Freezers chill your food by drawing air in through the evaporator coils, which cools the air before it’s blown into your freezer. However, when the coils become dirty or freeze over, the fan has to work harder to maintain circulation. So if there’s too much noise coming from your freezer, pull the unit away from the wall and check the coils. If you’re lucky, they’ll be dirty and you can simply wipe them down.

If they’re frozen, clearing away the ice will solve the problem temporarily, but to keep it from recurring, you’ll have to look for the underlying cause. It could be a problem with the defrost timer, defrost heater, or defrost sensor. But it’s more likely your freezer isn’t level.

An uneven freezer makes it harder for the unit to maintain a strong seal. It also interferes with the defrost cycle, which can lead to icy buildup. Before calling a technician, place a level on top of the unit. If it’s not even, all you need to do is adjust the feet. If that doesn’t solve the problem, call a technician.


The defrost feature generates small amounts of water, which is funneled down the freezer drain. However, in some instances, residual water freezes over and blocks the drain. With nowhere else to go, the water eventually builds up and leaks out through small openings in the back of the unit.

You can either clear the drain by boiling a small amount of water and pouring it into the drain or defrost the freezer entirely. If the problem persists, check your ice maker. The water hose feeding it may have sprung a leak.

Freezer Runs Continuously

Freezing food is expensive. Compressors, the device responsible for chilling the unit, are energy intensive. Running them continuously drives utility costs to an unsustainable level. Thanks to modern insulation, however, they’re normally active only in short bursts.

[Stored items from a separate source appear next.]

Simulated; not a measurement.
{"formula": "K4AgU3S8", "space_group": "R-3m", "property": "orbital make-up of the electronic states", "method": {"name": "r²SCAN+rVV10, with Löwdin's projections of the states", "program": "our DFT code", "known_error": "In our tests on 61 crystals, our DFT code and VASP agreed within 0.05 eV on a centre and 1 point on a share nine times in ten, but another choice of orbitals often changes a share by 10 to 60% of itself, and typically moves a centre by 0.1 eV, or by 0.3 for an early metal's d and 0.7 for a metal's p."}, "notes": ["Our DFT code projects the states on free atoms' orbitals, made orthogonal by Löwdin's method, and our own script averages over energy, so counts and shares are approximate.", "A shell's centre is the mean energy of the middle 80% of its filled states, over all its element's atoms, and its marks are the means around their 10% and 90% points. Its count includes its share of the bonds, so a formally empty shell has one too.", "Energies are from the Fermi level, and states are counted down to −12 eV, or −17 for K 3p, U 6d and S 3p. A shell may have gaps between its marks, so its centre is a mean and needn't be a level. Weight in a distant band can pull a mark far out, and the centre too.", "In reality the 5f states of U are much changed by spin–orbit coupling and by correlation, which are left out, so their figures are only a rough guide.", "Densities of states are of both spins, and are converged to about 5%, except beside narrow peaks and in dips. Those at the Fermi level are averaged over about 0.1 eV, so beside a steep edge they take in its tail.", "The empty d shell of K isn't projected on, though those of Ca, Sr and Ba are. So the other atoms' figures take in part of that weight, and can read up to about a fifth higher than they would beside one of those three.", "The rest of the states lies in shells that aren't named, such as most elements' outer s, or in no orbital, as between the atoms. Most metals' empty p shells aren't projected on, so their neighbours' counts and shares take in part of that weight.", "The d shell of U is wide enough to take in part of the neighbours' states, so its weight in the filled states and at the Fermi level can be too high.", "The remaining notes are on the crystal's structure and ground state.", "A partly filled 5f shell has several states in r²SCAN, and a calculation can end in one that is up to 0.1 eV per atom above the lowest, with another gap and another ranking of the magnetic orders.", "The ground state's moments on uranium are the spins alone, without the orbital moments that spin–orbit coupling brings. The real moments on uranium, and their order, may be quite different, or they may vanish.", "r²SCAN puts the filled 5f levels of uranium too high and the empty ones too low, which can close a gap, and then makes its magnetic order unreliable.", "r²SCAN+rVV10 can give a metal moments that are too large, or that the real one lacks, and can choose the wrong order."], "caution": "The crystal's structure or ground state is in some doubt; see the notes after the results.", "structure": {"cell": {"a": 8.124, "c": 21.749}, "sites": [["K", "3a", 0, 0, 0], ["K", "9e", 0.5, 0, 0], ["Ag", "3b", 0, 0, 0.5], ["U", "9d", 0.5, 0, 0.5], ["S", "6c", 0, 0, 0.2355], ["S", "18h", 0.16, 0.84, 0.0984]], "relaxed_in": "r²SCAN+rVV10", "starting_structure": "a calculated one from the Alexandria database"}, "values": {"filled_shells": {"K 3p": {"electrons_per_atom": 6.0, "centre_eV": -14.63, "lower_mark_eV": -14.9, "upper_mark_eV": -14.1}, "Ag 4d": {"electrons_per_atom": 9.9, "centre_eV": -3.67, "lower_mark_eV": -4.4, "upper_mark_eV": -1.9}, "U 6d": {"electrons_per_atom": 2.3, "centre_eV": null, "lower_mark_eV": null, "upper_mark_eV": -2.5}, "U 5f": {"electrons_per_atom": 2.9, "centre_eV": -0.95, "lower_mark_eV": -3.0, "upper_mark_eV": -0.3}, "S 3p": {"electrons_per_atom": 4.7, "centre_eV": -3.39, "lower_mark_eV": -4.6, "upper_mark_eV": -2.2}}, "states_at_the_fermi_level_per_eV_per_atom": 0.24, "mean_states_per_eV_per_atom_in_ranges_from_the_fermi_level": {"−1.5 to 0 eV": 0.39, "−0.3 to 0 eV": 0.25, "0 to 0.3 eV": 0.21, "0 to 1.5 eV": 0.58}, "shares_at_the_fermi_level_percent": {"U 5f": 73, "U 6d": 14, "S 3p": 9, "the rest": 4}, "states_at_the_fermi_level_per_eV_per_atom_of_its_element": {"Ag 4d": 0.007, "U 6d": 0.18, "U 5f": 0.94, "S 3p": 0.045}}, "ground_state": {"method": "r²SCAN+rVV10", "program": "our DFT code", "energy_above_hull_meV_per_atom": 44, "magnetic_order": "ferromagnetic", "kind_of_order_is_decided_in_this_method": false}, "notes_on_the_results": {"notes": ["Part of U 6d lies far down, among the s bands, which pull its lower mark down to −13.1 eV, and can pull its centre too, which comes out at −5.26 eV, so neither is given as a value.", "Within 1.5 eV of the Fermi level the density of states, per eV and atom and averaged over about 0.1 eV, is highest (2.35) at the upper end of that range. Unaveraged, it is under 0.002, as in a gap or a very light band, from about −1.17 to −0.82 eV.", "The remaining notes are on the crystal's structure and ground state.", "The magnetic order is undecided, since the lowest states are too close to rank with confidence."]}, "run_times": {"this_property": ["Our DFT code, r²SCAN+rVV10 single point with density of states (16 atoms, 6×6×6 k-mesh, 10×10×10 k-mesh for the density of states, spin-polarised): 2.4 min on 16 vCPUs (Intel Xeon)."]}}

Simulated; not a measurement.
{"formula": "Sr2NiTeO6", "space_group": "Fm-3m", "property": "surface energy and band edges", "of": {"face": "(1 1 0)", "termination": "2 O, with Sr2NiTeO2 at 1.35 Å beneath it as cut"}, "method": {"name": "r²SCAN+U (U = 2.4 eV on Ni) on a slab, with HSE06 for the band edges that are marked so", "program": "dft", "known_error": "Magnets with a gap are untested, and on ten faces of other crystals ionisation energies were on average 0.8 eV too low in r²SCAN and 0.4 eV off in HSE06, and up to 1.7 and 1.1 too low. No slab in those tests had a U."}, "notes": ["The slab was started in the crystal's magnetic order, and no other was tried at the face.", "The band edges are the crystal's own, and leave out the face's states in the gap.", "The moments are sizes, for each element's outermost atoms, however deep those lie. Each is within a sphere whose radius is about 0.4 of its atom's shortest bond, so a change in that bond at the face changes the value by that alone.", "The cut parts a slightly buckled plane of atoms, and a face that ends in the whole plane can have very different values.", "The cut breaks 27.1 Sr–O (2.80 Å) and 9.0 Ni–O (2.05 Å) bonds per nm², for the two new faces together.", "With a U, the d or f electrons at a face may have several states, and no other was sought.", "The slab is bare and stoichiometric. A learned potential (PET-OMat) chose its cut and starting positions, from which r²SCAN+U relaxed it, with its middle held. A reconstruction may have been missed.", "The values leave out spin–orbit coupling.", "The remaining notes are on the crystal's structure and ground state.", "In our tests on oxides of divalent Mn or Ni, the gap in r²SCAN with a U was mostly too narrow, by up to 1.8 eV.", "r²SCAN+U can choose the wrong magnetic order, or give one to a crystal that really has none."], "caution": "Some of these results are doubtful; see the notes after them.", "structure": {"cell": {"a": 7.917}, "sites": [["Sr", "8c", 0.25, 0.25, 0.25], ["Ni", "4a", 0, 0, 0], ["Te", "4b", 0.5, 0.5, 0.5], ["O", "24e", 0.2583, 0, 0]], "relaxed_in": "r²SCAN+U (U = 2.4 eV on Ni)", "starting_structure": "a calculated one from the Materials Project", "slab": {"atoms": 60, "thickness_A": 16.8, "surface_cell": {"a": 5.6, "b": 7.91, "gamma": 90.0}}}, "values": {"surface_energy_J_per_m2": 1.3, "ionisation_energy_eV": 6.84, "electron_affinity_eV": 4.09, "ionisation_energy_hse06_eV": 7.37, "electron_affinity_hse06_eV": 3.77, "gap_at_face_eV": 2.31, "filled_surface_states_above_valence_top_eV": 0.44, "tensile_surface_stress_averaged_over_directions_N_per_m": -0.3, "outer_atoms_move_out_from_slab_middle_A": {"O": -0.15}, "moment_within_spheres_of_topmost_atoms_μB": {"Ni": 1.6}, "their_moment_within_spheres_in_the_crystal_μB": {"Ni": 1.7}}, "ground_state": {"method": "r²SCAN+U", "program": "dft", "energy_above_hull_meV_per_atom": 10, "magnetic_order": "antiferromagnetic"}, "notes_on_the_results": {"notes": ["Relaxed in a learned potential, the crystal itself gains a little by distorting, which may have lowered this surface energy by up to 0.10 J/m².", "The remaining notes are on the crystal's structure and ground state.", "The crystal lies 10 meV per atom above another structure of this formula, one from the Materials Project in space group C2/m."]}, "run_times": {"this_property": ["The learned potential PET-OMat, first guess at the structure, which DFT may not use (20 atoms): 9 s on 4 vCPUs (AMD EPYC).", "The learned potential PET-OMat, screening and relaxations of candidate slabs, 4 runs: from 69 s (at most 96 atoms, 1 face) to 5.7 min (at most 96 atoms, 6 faces) on 16 vCPUs, summing to 14 min.", "r²SCAN+U relaxation in a fixed cell, 8 runs (spin-polarised, cell with vacuum): from 35 s (40 atoms, 9 k-points, 5 steps) to 4.5 min (100 atoms, 6 k-points, 7 steps) on 16 vCPUs, summing to 13 min.", "r²SCAN+U single point, 11 runs (spin-polarised, cell with vacuum): from 25 s (40 atoms, 25 k-points) to 4.4 min (100 atoms, 12 k-points) on 16 vCPUs (Intel Xeon), summing to 14 min.", "r²SCAN+U single point, 6 runs (spin-polarised): from 21 s (20 atoms, 5×5×5 k-mesh) to 80 s (40 atoms, 6 k-points, cell with vacuum) on 4 vCPUs (Intel Xeon), summing to 4.4 min.", "r²SCAN+U single point with band energies, 4 runs (spin-polarised, cell with vacuum): from 79 s (60 atoms, 12 k-points, bands at 22 k-points) to 9.8 min (100 atoms, 12 k-points, bands at 18 k-points) on 16 vCPUs (Intel Xeon), summing to 15 min.", "r²SCAN+U single point with band energies (20 atoms, 32 k-points, bands at 1 k-point, spin-polarised): 17 s on 4 vCPUs (Intel Xeon).", "HSE06 single point with band energies (20 atoms, 32 k-points, bands at 1 k-point, spin-polarised): 36 s on 16 vCPUs (AMD EPYC).", "HSE06 single point, 4 runs (spin-polarised, cell with vacuum): from 3.0 min to 4.7 min (both of those: 40 atoms, 9 k-points) on 16 vCPUs (Intel Xeon), summing to 15 min.", "Together these used 19 vCPU-hours.", "These runs were for 4 cuts of its faces together."]}}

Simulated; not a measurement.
{"formula": "MoSe2", "space_group": "R3m", "property": "refractive index and optical absorption", "method": {"name": "r²SCAN+rVV10 by independent particles, moved to HSE06's gap, without excitons, local fields, phonons or spin–orbit coupling", "program": "dft", "known_error": "In our tests on 54 crystals with direct gaps over 1.2 eV, it missed the refractive index measured below the gap by 3% on average, while Abbe numbers were about a quarter too high, and absorption near the edge was often only half the measured."}, "notes": ["Local fields would lower the index and the absorption most for light polarised perpendicular to its layers. In our tests on four layered semiconductors, that index less the one within the layers was 0.2 to 0.6 too high, so a large birefringence may be half the real one, and a small one many times too small or of the wrong sign.", "The onsets share the error of HSE06's gap. In our tests on 150 semiconductors to which it gave 1 to 4 eV, HSE06 missed the measured gap by 0.3 eV on average, and was up to about 1 eV too narrow in ionic ones.", "Coordinates of k are in the reciprocal axes of the conventional cell."], "caution": "Some of these results are doubtful; see the notes after them.", "values": {"refractive_index_at_long_wavelengths": 3.6, "electronic_permittivity": 13.0, "refractive_index_at_589_nm": 4.33, "refractive_index_at_589_nm_by_polarisation": {"across c": 4.74, "along c": 3.44}, "birefringence_at_long_wavelengths": 0.751, "birefringence_at_589_nm": 1.301, "abbe_number": null, "onset_of_direct_absorption_at_1_per_μm_eV": 1.89, "onset_above_band_gap_eV": 0.48, "onset_of_direct_absorption_at_10_per_μm_eV": 1.91, "direct_absorption_at_589_nm_per_μm": 14, "efficiency_of_an_ideal_solar_cell_0.5_μm_thick_by_direct_absorption_percent": 17.3}, "measured": ["Measured on MoSe2 (2H, P63/mmc): electronic permittivity 17.1 (in the basal plane, infrared reflectivity).", "Measured on MoSe2 (2H, P63/mmc): refractive index 4.8 (at 630 nm, Kramers-Kronig reflectivity).", "Measured on MoSe2 (layered, uniaxial, P63/mmc): refractive index 4.21 (at 1550 nm, in the basal plane, spectroscopic ellipsometry).", "Measured on MoSe2 (2H, P63/mmc): refractive index 4.83 (at 750 nm, Kramers-Kronig reflectivity).", "Measured on MoSe2 (2H, P63/mmc): refractive index 3.26 (at 400 nm, Kramers-Kronig reflectivity).", "Measured on MoSe2 (P63/mmc): refractive index 4.22.", "Measured on MoSe2 (layered, uniaxial, P63/mmc): size of the birefringence 1.44 (at 1550 nm, optically negative, spectroscopic ellipsometry)."], "structure": {"cell": {"a": 3.308, "c": 19.604}, "sites": [["Mo", "3a", 0, 0, 0], ["Se", "3a", 0, 0, 0.2489], ["Se", "3a", 0, 0, 0.4178]], "relaxed_in": "r²SCAN+rVV10", "starting_structure": "a calculated one from the Open Quantum Materials Database"}, "ground_state": {"method": "r²SCAN+rVV10", "program": "dft", "energy_above_hull_meV_per_atom": 0, "magnetic_order": "none"}, "notes_on_the_results": {"notes": ["Every transition is moved up by 0.34 eV, which makes the least direct gap 1.89 eV, as in HSE06. The band gap in HSE06 is 1.41 eV, and without phonons nothing is absorbed between the two.", "The transition across r²SCAN+rVV10's least direct gap, at a point near k = (0.33, 0.33, 0.25), is allowed: its Kane energy 2|p|²/m is 2.1 eV, as a mean over polarisations (3.1 across c and 0.01 along c).", "Some polarisation reaches 1 per μm at 1.89 eV, and at 2.47 eV all of them do, a spread of 0.58 eV. By axis, it is first reached at 1.89 eV across c and 2.47 eV along c.", "Up to 9 eV, the mean ε₂, smoothed, has peaks of 21 at 3.2 eV and 16 at 5.2 eV.", "Light of 589 nm lies above the direct gap, so the index there is the real part of a complex one, which we haven't tested and which can change fast with the wavelength. The mean index doesn't rise from 656 nm to 486, where it is 4.84 and 4.70, so it has no Abbe number.", "Sunlight (AM1.5G) offers 32.5 mA/cm² above the band gap of 1.41 eV, of which a film 500 nm thick on a mirror, with no reflection at its front, absorbs 17.2. With only the radiative loss of a perfect absorber with that gap, a film's efficiency would be 17.3%. That counts only direct absorption. With so indirect a gap a real film also absorbs with a phonon's help, as silicon does, and could be far more efficient.", "The remaining notes are on the crystal's structure and ground state.", "At its size, the gap in r²SCAN+rVV10 is typically 20 to 40% too narrow, by our tests, and can be under half the real one."]}, "run_times": {"this_property": ["HSE06 single point with band energies (3 atoms, 256 k-points, bands at 4 k-points): 33 s on 16 vCPUs (AMD EPYC).", "r²SCAN+rVV10 single point with independent-particle optics, 2 runs (3 atoms, 338 k-points): 9 s (1 k-point for the optics, 11 empty bands) and 2.0 min (18 empty bands) on 4 vCPUs (AMD EPYC).", "Together these used 17 vCPU-minutes."]}}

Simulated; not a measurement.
{"formula": "AgAlO2", "space_group": "R-3m", "property": "point defect", "of": {"defect": "interstitial H"}, "method": {"name": "DD-RSH-CAM supercell at one k-point, with the atoms held where r²SCAN left them after a search in PBEsol, and corrected for its size", "program": "VASP 6.6.1, with our DFT code for the band gap and the permittivities, and pydefect 0.10.1 for the correction", "known_error": "Hydrogen's levels were 0.13 eV from measured ones on average in eight semiconductors."}, "notes": ["Charges from +1 to −1 were calculated, in a supercell of 72 atoms whose images lie 9.5 Å apart. There, at one mean-value k-point, away from Γ, VASP relaxed eleven defect structures with PBEsol, and then, with r²SCAN, the best at each charge that the defect held. A relaxation stops, often at its first step in the second functional, once it is predicted to gain under 4 meV more in the first or 8 meV in the second, and that gain is counted. One that runs out of steps may have up to 50 meV left. The size correction (after Kumagai and Oba) uses a static permittivity of 8.1 to 11.0 by axis.", "Only its likeliest places were calculated, so a lower one may have been missed. Only the nearest neighbours are listed, so longer bonds may be left out.", "In our tests on nine oxides of Zn, Cd or main-group metals, DD-RSH-CAM's gap was always wider than the measured one, by 0.7 eV on average. So this gap may be too wide, and levels may lie nearer one edge or both than is given.", "The remaining notes are on the crystal's structure and ground state.", "r²SCAN puts Cu's and Ag's filled d levels too high, so such a compound's gap is typically 0.8 to 1.5 eV too narrow, and can close."], "caution": "Some of these results are doubtful; see the notes after them.", "structure": {"cell": {"a": 2.88, "c": 18.39}, "sites": [["Ag", "3a", 0, 0, 0], ["Al", "3b", 0, 0, 0.5], ["O", "6c", 0, 0, 0.1148]], "relaxed_in": "r²SCAN", "starting_structure": "a calculated one from the Materials Cloud three-dimensional crystals database, as copied in the data set Massive Atomic Diversity"}, "values": {"host_band_gap_eV": 3.49, "stable_charges": null, "transition_levels": [{"charges": "+1/-1", "above_valence_band_eV": null, "below_conduction_band_eV": null}]}, "ground_state": {"method": "r²SCAN", "program": "our DFT code", "energy_above_hull_meV_per_atom": 0, "magnetic_order": "none"}, "notes_on_the_results": {"notes": ["VASP then ran DD-RSH-CAM on two of the defect's structures and on the perfect cell, with the atoms held. Those are the states that were stable in r²SCAN or might become so, and the hybrid hasn't tested any other charge. The valence-band top is the perfect cell's highest level, moved by r²SCAN's step from its k-point to the true top, and the gap of 3.5 eV is DD-RSH-CAM's by our DFT code. DD-RSH-CAM's share of exact exchange falls from 100% at short range to 19% at long range, which is the inverse of the crystal's electronic permittivity, and is half way between at 0.3 Å.", "As the Fermi level rises through the gap, the defect's charge seems to go from +1 to −1. (+1/−1) isn't settled: at a charge of 0, the search for a trapped electron found only one that has at most a quarter of its orbital on any one atom, and whose depth this method can't give. Such a carrier can still be a small polaron that one atom shares with its neighbours. By r²SCAN or r²SCAN+rVV10, with the self-interaction taken out, most that we examined had over two thirds of their orbital on seven atoms. Whatever that state's energy, the charges +1 and −1 cross 3.09 eV above the valence-band top and 0.41 eV below the conduction-band bottom, so the donor level is at least that deep. The charge of −1 may not be stable at all, since the state at a charge of 0 may lie lower.", "Counting from the valence-band top, the study from r²SCAN's energies, in HSE06's gap of 2.8 eV, has (+1/−1) unsettled at 2.32 eV. Not all of that study's levels are settled.", "At a charge of +1, it has 1 O at 0.99 Å. At a charge of −1, it has 3 Ag at 1.78 Å."]}, "run_times": {"this_property": ["Our DFT code, r²SCAN DFPT permittivity and Born charges with their ground state (4 atoms, 256 k-points, 256-point k-mesh for the density and further k-points of its own for the field's response): 8 s on 4 vCPUs (AMD EPYC).", "Our DFT code, RPA@r²SCAN dielectric matrix at one q-point with its ground state (4 atoms, 16 k-points, 395 empty bands, 150 eV screening cutoff): 2 s on 4 vCPUs (AMD EPYC).", "Our DFT code, DD-RSH-CAM single point (4 atoms, 256 k-points): 9 s on 16 vCPUs (AMD EPYC).", "Our DFT code, DD-RSH-CAM's screened stand-in single point with band energies (4 atoms, 256 k-points, bands at 2 k-points): 17 s on 16 vCPUs (AMD EPYC).", "Our DFT code, r²SCAN single point (4 atoms, 256 k-points): 3 s on 4 vCPUs (AMD EPYC).", "Our DFT code, HSE06 single point with band energies (4 atoms, 256 k-points, bands at 2 k-points): 15 s on 16 vCPUs (AMD EPYC).", "Our DFT code, r²SCAN single point with band energies (4 atoms, 400 k-points, bands at 4 k-points): 5 s on 4 vCPUs (AMD EPYC).", "Our DFT code, r²SCAN DFPT Γ-point phonons, permittivity and Born charges with their ground state (4 atoms, 256 k-points, 256-point k-mesh for the density and further k-points of its own for the field's response): 12 s on 4 vCPUs (AMD EPYC).", "pydefect, finite-size charge corrections, 17 runs: 2 to 5 s each on 4 vCPUs, summing to 42 s.", "Its runs, timed or not, include those on the perfect crystal, and the semilocal search for the defect's structures."]}}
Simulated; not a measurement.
{"formula": "TlAsS2", "space_group": "P2_1/c", "property": "an insulator's quasiparticle gap, as photoemission measures it", "method": {"name": "G₀W₀, starting from the crystal as relaxed in r²SCAN+rVV10", "program": "dft", "settings": {"start": "r²SCAN"}, "as_run": ["G₀W₀ from r²SCAN, by the DFT code, on the structure that r²SCAN+rVV10 relaxed in the DFT code, with the screening's full dependence on frequency and without spin–orbit coupling or phonons."], "by_quantity": ["band gap, least direct gap: G₀W₀ from r²SCAN"], "in_general": "One step of many-body perturbation theory corrects a starting functional's band edges for screened exchange and correlation. Excitons, phonons and spin–orbit coupling, which usually lower absorption edges, are left out. Started from r²SCAN it averaged 0.1 eV above 24 simple solids' measured gaps, and started from HSE06 0.3, scattering by 0.2. From r²SCAN, shallow filled d levels left gaps too narrow, by 1.4 eV in CuCl and 0.5 in ZnO, probably partly because our basis is incomplete. The DFT code calculates the quasiparticle levels. Our own scripts extrapolate them in plane waves and k-points, interpolate the corrections onto the crystal's denser bands, and for heavy atoms may estimate spin–orbit coupling from its effect in r²SCAN."}, "notes": ["G₀W₀ from r²SCAN, by the DFT code, on the structure that r²SCAN+rVV10 relaxed in the DFT code, with the screening's full dependence on frequency and without spin–orbit coupling or phonons."], "caution": "Some of these results are doubtful; see the notes after them.", "structure": {"cell": {"a": 6.097, "b": 11.36, "c": 12.3, "beta": 104.65}, "sites": [["Tl", "4e", 0.165, 0.1864, 0.0539], ["Tl", "4e", 0.2677, 0.5572, 0.8992], ["As", "4e", 0.2244, 0.6648, 0.1941], ["As", "4e", 0.4635, 0.0886, 0.8632], ["S", "4e", 0.1874, 0.5577, 0.6497], ["S", "4e", 0.2679, 0.0388, 0.681], ["S", "4e", 0.2788, 0.6851, 0.3754], ["S", "4e", 0.421, 0.2109, 0.3319]], "relaxed_in": "r²SCAN+rVV10", "starting_structure": "a measured one from the Crystallography Open Database"}, "values": {"band_gap_by_G₀W₀_from_r²SCAN_in_eV": 2.51, "least_direct_gap_by_G₀W₀_from_r²SCAN_in_eV": 2.69, "excess_of_the_least_direct_gap_over_the_band_gap_by_G₀W₀_from_r²SCAN_in_eV": 0.18}, "notes_on_the_results": {"notes": ["Band gap by G₀W₀: 2.51 eV, indirect, from a point near k = (0.42, 0.04, −0.42) to Γ. The least direct gap is 2.69 eV, at the zone-boundary point k = (0.5, 0, 0). Here k is in the reciprocal axes of the conventional cell.", "In r²SCAN without rVV10, G₀W₀'s two edge states lie 1.78 eV apart. With bare exact exchange in place of r²SCAN's exchange and correlation they would lie 7.1 eV apart, so screening takes back 4.6 eV. The quasiparticles' weights Z are 0.76 at the top and 0.79 at the bottom.", "Convergence: 8 k-points, with the screening and the empty bands cut off at 100 eV, give an unconverged 2.36 eV. Extrapolating the mesh, from 4 and 8 points, changes that by +0.02 eV. Extrapolating the basis, by runs with harder PAW files and cutoffs of up to 260 eV on a coarser mesh, and by a remainder that is fitted to higher cutoffs in small cells, changes it by +0.13 eV. An edge lies between the mesh's points, where the correction is interpolated. The numerical error is about ±0.06 eV, mostly from the basis.", "Spin–orbit coupling narrows r²SCAN's gap by 0.08 eV, and with its effect on each edge G₀W₀ would give about 2.43 eV."], "on_the_method": {"caveats": ["An edge lies between the mesh's points, where the correction is interpolated. The numerical error is about ±0.06 eV, mostly from the basis."], "uncertainty_of_the_calculation": {"band gap": "0.06 eV"}}}, "run_times": {"this_calculation": ["G₀W₀@r²SCAN quasiparticle energies with their ground state, 3 runs (32 atoms): from 25 s (2 k-points, 2,031 bands, 100 eV screening cutoff) to 60 s (2 k-points, 2,206 bands, 105 eV screening cutoff) on 16 vCPUs, summing to 2.4 min.", "G₀W₀@r²SCAN quasiparticle energies with their ground state, 3 runs (32 atoms): from 85 s (2 k-points, 4,159 bands, 165 eV screening cutoff) to 6.3 min (2 k-points, 8,038 bands, 260 eV screening cutoff) on 60 vCPUs (AMD EPYC), summing to 9.2 min.", "r²SCAN+rVV10 single point with band energies, 2 runs (32 atoms, 12 k-points, bands at 2 k-points): 8 to 10 s each on 16 vCPUs (AMD EPYC).", "r²SCAN single point (32 atoms, 12 k-points): 28 s on 4 vCPUs (Intel Xeon).", "r²SCAN single point (32 atoms, 54 k-points): 21 s on 16 vCPUs (Intel Xeon).", "r²SCAN single point with band energies, 3 runs (32 atoms, 12 k-points): from 12 s (bands at 17 k-points) to 46 s (bands at 63 k-points) on 16 vCPUs, summing to 84 s.", "r²SCAN single point with band energies (32 atoms, 12 k-points, bands at 2 k-points): 29 s on 4 vCPUs (Intel Xeon).", "r²SCAN+SOC single point with band energies (32 atoms, 12 k-points, with a search for the band edges over many further k-points): 65 s on 16 vCPUs (Intel Xeon).", "Together these used 11 vCPU-hours."]}}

When they run continuously, it’s usually a problem with the door seals, evaporator coils, or condenser coils. Door seals can sometimes be re-sealed, but in most cases, they’ll have to be replaced. As has been noted, dirty or frozen evaporator coils prevent cold air from circulating. Dirty condenser coils keep the unit from dispelling heat, so the compressor has to run more to compensate.

Freezer Too Warm

When freezer temperatures get too high, most of the time the temperature control just needs to be turned down. The door seals may also have come loose. Alternatively, the evaporator coils could have frozen over or accumulated too much dust. Or there might be too much food in the freezer for cold air to circulate properly. Freezers work best when they’re 70-85 percent full. Remove a few items and see if that helps.

Freezer Won’t Run

There are only two reasons why your freezer won’t run. Either it can’t get power or the compressor has shorted out. The easiest way to determine the cause is to check the freezer light. If it’s on, the unit has power. You can also unplug the freezer and test the outlet directly. Regardless, you’ll need to call a technician to repair the problem.